MVAPICH2 Changelog
------------------
This file briefly describes the changes to the MVAPICH2 software
package.  The logs are arranged in the "most recent first" order.

- MVAPICH2-1.5.1 (09/14/10)

* Features and Enhancements
    - Significantly reduce memory footprint on some systems by changing the
      stack size setting for multi-rail configurations
    - Optimization to the number of RDMA Fast Path connections
    - Performance improvements in Scatterv and Gatherv collectives for CH3
      interface (Thanks to Dan Kokran and Max Suarez of NASA for identifying
      the issue)
    - Tuning of Broadcast Collective
    - Support for tuning of eager thresholds based on both adapter and platform
      type
    - Environment variables for message sizes can now be expressed in short
      form K=Kilobytes and M=Megabytes (e.g.  MV2_IBA_EAGER_THRESHOLD=12K)

* What is being asked *
Please answer from the MVAPICH2 changelog: what change significantly reduces memory footprint on some systems in version 1.5.1?

* The data *
Simulation summary

* atomic Cl adsorbed on Pt(111), with a quarter layer of O in fcc hollows (2×2), adsorbate density 0.94 nm^-2: r2SCAN+rVV10 (remark: the program warned about an electronic state) shortest bond from adsorbate Cl to surface Pt 2.29 Å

* Result of the exercise *
Changing the stack size setting for multi-rail configurations.